Celebrating its 30th anniversary, the Atlanta Schola Cantorum specializes in Renaissance polyphony. The 33-voice amateur choir — many of whom are church musicians from around town — give just a couple of concerts a year. Conducted by Jennifer Kane, they tapped this holiest of repertoires Saturday at Decatur’s Holy Trinity Episcopal Church, a space of stark and soaring modernist architecture.
They trawled great depths in Victoria’s brief motet titled “O magnum mysterium” (“O great mystery”) and, without pause, moved into his six-movement mass of the same name. In the motet, when they sang the words “O beata Virgo” (“O blessed Virgin”) you got the striking sensation that the composer’s love of the Virgin Mary isn’t strictly spiritual — all at once, the music is exhilarating, sweet, agonizing and intensely poignant, the stuff of unrequited mortal love. Yet, true to form, everything is perfect in balance, structure and sensibility.

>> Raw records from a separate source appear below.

Mg4Pt2GaSi (P-6m2) by r2SCAN meta-GGA => density of states within about 0.2 eV of the Fermi energy 0.145 states/eV per atom
CrAg8 (I4/mmm) by HSEsol => density of states within about 0.2 eV of the Fermi energy 0.230 states/eV per atom, spin polarisation of the electronic states near the Fermi level -12.40 %, largest on-site spin moment 4.216 μ_B
TiRhGe (P6₃/mmc) by r2SCAN meta-GGA => density of states within about 0.2 eV of the Fermi energy 0.591 states/eV per atom, polarization-averaged intraband plasma energy 5.816 eV, basal-plane Drude plasma energy ħω_p 4.098 eV, c-axis Drude plasma frequency 8.239 eV, direction-averaged ρλ 8.634 10⁻¹⁶ Ω m², bulk resistivity × MFP, basal plane 17.31 10⁻¹⁶ Ω m²
HfCoZn (Cmcm), +1.5% uniaxial strain along [100], other dimensions held by WC => density of states within about 0.2 eV of the Fermi energy 0.547 states/eV per atom
Zr₂AgZn₆ (P6/mmm) by HSE06 hybrid DFT => density of states within about 0.2 eV of the Fermi energy 0.501 states/eV per atom
Ti₂NbCu₆ (P6/mmm) by HSE06 hybrid DFT => density of states within about 0.2 eV of the Fermi energy 0.432 states/eV per atom
Ni3Sn (P63/mmc) by r2SCAN meta-GGA => density of states within about 0.2 eV of the Fermi energy 0.579 states/eV per atom
ScTiAg (P4/nmm) by HISS => density of states within about 0.2 eV of the Fermi energy 0.548 states/eV per atom
V₂AlO (P6₃/mmc) by WC => density of states within about 0.2 eV of the Fermi energy 0.749 states/eV per atom
In₂Al₂NSb₃ (P3m1) by r2SCAN meta-GGA => density of states within about 0.2 eV of the Fermi energy 0.132 states/eV per atom
NiNbTe (P3m1) by BEEF-vdW => density of states within about 0.2 eV of the Fermi energy 0.954 states/eV per atom, average Fermi velocity 2.519 10⁵ m/s, polycrystalline shear modulus in the Voigt-Reuss-Hill approximation 28.50 GPa, Hill-averaged Young's modulus 78.22 GPa, stiffness matrix element C11 180.7 GPa, stiffness matrix element C12 95.03 GPa
TiIr7 (Fm-3m), +2% biaxial strain in the (001) plane, other dimensions held by HISS+SOC => density of states within about 0.2 eV of the Fermi energy 0.631 states/eV per atom, strain energy per atom 28.70 meV/atom, average in-plane stress (tensile positive) 15.71 GPa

Such depth of expression — a fusion of harmonies and texts — was the hallmark of Kane and her singers throughout the concert. In three languages, Latin, English and French, their diction remained clear. Although the men sometimes produced thin (or flattened) sounds, the group’s overall vitality and intelligence carried every piece.
Interspersed between works of 16th and early-17th century masters Palestrina, Sweelinck and Clemens non Papa were links to the more modern world.
From the Russian Orthodox liturgy they sang “Virgin Mother of God” by Arvo Part, an Estonian composer born in 1935 whose every new score — in his distinctive neo-medieval style — is a major cultural event.
Minnesota-based composer Rene Clausen’s richly textured “Set me as a seal” flattered the schola’s women, with divided parts for sopranos and altos.
American revolution New England was represented by William Billings’s biblical “Rose of Sharon.” There’s a plain-spokenness to Billing’s music. Direct and un-tormented, a line like “The voice of my beloved! Behold, he cometh, leaping upon the mountains…” comes across with the blunt heave-ho of a sea-chanty. Then, a moment later, he sets the words “Rise up, my love, my fair one, and come away” with tender, overlapping voices — a desperate, fragile opening of the heart.
As an encore, they sang an arrangement of “Parting Friends,” an 1846 shape-note hymn by John McCurry, from the mountains of north Georgia.